Sara Mameni
Invasion of the Cybernetic Hand and Other Predicaments
- Kristin Lucas: If Lost Then Found
- Or Gallery, Vancouver, 1 December, 2006 to 13 January, 2007
In 1986 Stelarc announced that “evolution ends when technology invades the body.”1 The evolutionary halt, he maintained, was necessary as it was no longer advantageous to remain a human or evolve as a species, since “the body’s complexity, softness, and wetness would be difficult to sustain”2 in the coming digital environment. Stelarc’s performances, featuring prosthetic and digital attachments designed to respond to his muscular movements, were inscribed in a utopian rhetoric signifing a Cartesian desire to transcend the dripping body. In time, he had hoped that the wet body would yield to its dry-cleaned technological Other in order to survive on this planet.
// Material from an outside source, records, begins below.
Relaxed structures: HfTa2Si6

In HfTa2Si6, a fraction x of the Hf atoms was replaced by Nb. Every composition used one cell of 18 atoms with 2 of these sites, and the atoms and the lattice relaxed.

HfNbTa4Si12 (I222), relaxed in PBEsol (VASP):
{"group": "I222", "cell": {"a": 4.79, "b": 8.282, "c": 13.196}, "sites": [["Hf", "2b", 0, 0.5, 0.5], ["Nb", "2d", 0, 0.5, 0], ["Si", "4g", 0, 0.16, 0], ["Si", "4h", 0, 0.1567, 0.5], ["Si", "8k", 0.2399, 0.0815, 0.8313], ["Si", "8k", 0.2405, 0.0793, 0.3338], ["Ta", "8k", 0.2471, 0.2509, 0.6667]]}

O 9.488 10.075 14.522
Al 0.599 6.997 14.629
In 9.28 1.17 14.879
O 9.37 3.821 14.87
O 7.417 5.617 15.081
O 3.013 9.257 15.112
Al 3.561 7.534 15.342
O 5.707 7.646 15.26
O 5.314 1.486 15.371
O 4.081 5.723 15.389
O 10.146 7.292 15.559
Al 1.826 10.46 15.59
O 1.905 6.785 15.749
Al 6.15 10.965 15.697
O 3.006 3.403 15.783
Al 5.782 5.76 15.872
O 0.618 4.251 15.978
Al 9.774 9.034 15.954
Al 1.339 2.512 16.069
Al 2.374 5.055 16.063
Al 8.607 6.546 16.056
O 7.794 0.367 16.253
O 2.164 0.987 16.297
O 8.157 8.318 16.346
Al 4.564 2.803 16.378
O 0.376 9.705 16.388
O 10.471 1.918 16.583
Al 9.799 3.649 16.689
O 5.705 4.151 16.803
O 5.503 9.794 16.838
Al 6.492 8.269 16.948
O 8.946 5.217 17.209
O 8.065 2.875 17.268
O 3.901 7.699 17.277
O 6.656 6.432 17.396
Al 7.27 4.395 17.608
Al 7.87 1.219 17.8
O 2.363 5.25 17.832
Al 4.133 9.341 17.839
O 2.661 10.17 17.755
O 4.236 1.938 17.875
O 1.508 2.596 18.045
Al 2.577 1.051 18.119
Al 0.913 9.593 18.099
Al 2.686 6.896 18.307
O 10.348 3.625 18.53
Al 10.852 1.829 18.611
O 1.292 7.921 18.568
O 6.46 0.59 18.687
O 6.741 8.527 18.739
O 10.174 9.135 18.673
O 9.27 0.895 18.817
Al 1.188 4.281 18.766
O 0.81 0.232 18.854
Al 7.226 6.823 19.149
O 7.449 4.755 19.342
Al 9.443 5.051 19.334
O 8.972 6.825 19.328
Al 5.034 1.531 19.41
Al 10.675 7.501 19.395
O 0.212 5.701 19.489
O 4.549 9.376 19.636
Al 9.459 10.374 19.685
Al 6.372 10.008 19.781
O 3.33 0.89 19.868
O 3.546 6.734 19.852
O 2.171 4.122 20.284
O 0.46 1.98 20.448
O 5.866 2.849 20.418
O 6.002 6.435 20.392
O 7.97 10.174 20.534
Al 0.93 0.254 20.728
Al 6.116 4.667 20.738
Al 4.855 7.797 20.685
O 5.548 0.356 20.914
O 2.033 9.798 20.895
Al 3.722 10.479 20.931
Al 3.018 5.499 20.993
O 9.582 4.736 21.093
O 10.997 7.654 21.12
O 10.387 10.48 21.134
Al 1.426 3.009 21.43
O 6.18 8.784 21.523
Al 6.486 1.692 21.672
Al 0.096 5.811 21.654
O 4.436 4.689 21.754
Al 1.637 8.193 21.773
O 1.856 6.359 21.958
O 3.644 8.209 21.988
Al 7.634 9.523 22.126
O 8.173 2.133 22.178
Al 8.681 3.867 22.258
O 7.098 4.719 22.286
O 2.779 2.395 22.424
O 0.636 4.094 22.493
O 0.957 0.504 22.589
O 3.836 10.868 22.78
Al 4.179 3.334 22.866
Al 10.639 10.222 22.864
O 9.106 9.053 23.023
O 5.574 2.225 23.108
O 7.09 10.997 23.123
Al 2.47 0.868 23.282
O 10.357 6.075 23.304
O 0.801 8.893 23.329
Al 4.192 8.04 23.616
Al 8.354 1.19 23.719
Al 6.668 5.737 23.651
Al 5.354 10.842 23.692
Al 9.492 7.471 23.795
O 9.285 3.831 23.931
O 5.303 6.737 23.958
Al 0.031 4.386 24.091
O 7.794 7.03 24.161
O 9.868 0.389 24.267
O 5.388 9.188 24.326
O 4.09 3.439 24.623
O 2.892 8.093 24.765
O 2.129 0.835 24.962
Al 5.666 2.526 25.006
Al 1.136 8.506 25.038
O 7.534 2.021 25.056
O 6.663 4.627 25.06
Al 6.536 7.98 25.069
O 5.183 0.747 25.249
O 0.395 2.826 25.209
O 1.106 5.268 25.216
Al 0.401 0.999 25.426
Ga 8.254 3.699 25.435
O 10.293 7.814 25.387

Evolution and dry-cleaning were the two things that came to my mind when I saw If Lost Then Found, Kristin Lucas’s recent exhibition at the Or Gallery. This unlikely association was prompted by Ocean Liner (2006), an assemblage that combined such ordinary household items as an ironing board, a rice-cooker, and a set of plastic leaves sprinkled with a white powder to stage a snowy, alien landscape. I first thought of the rice-cooker as a surveillance camera watching the silence of the winter scene; then I decided that it could also double as a motor capable of generating enough power to activate the attached propeller which could in turn guide the snowy landscape on its marine voyage. These seamlessly amalgamated throwaway products in their novel configurations alarmed me as to what scenarios might be taking shape in my kitchen cupboard.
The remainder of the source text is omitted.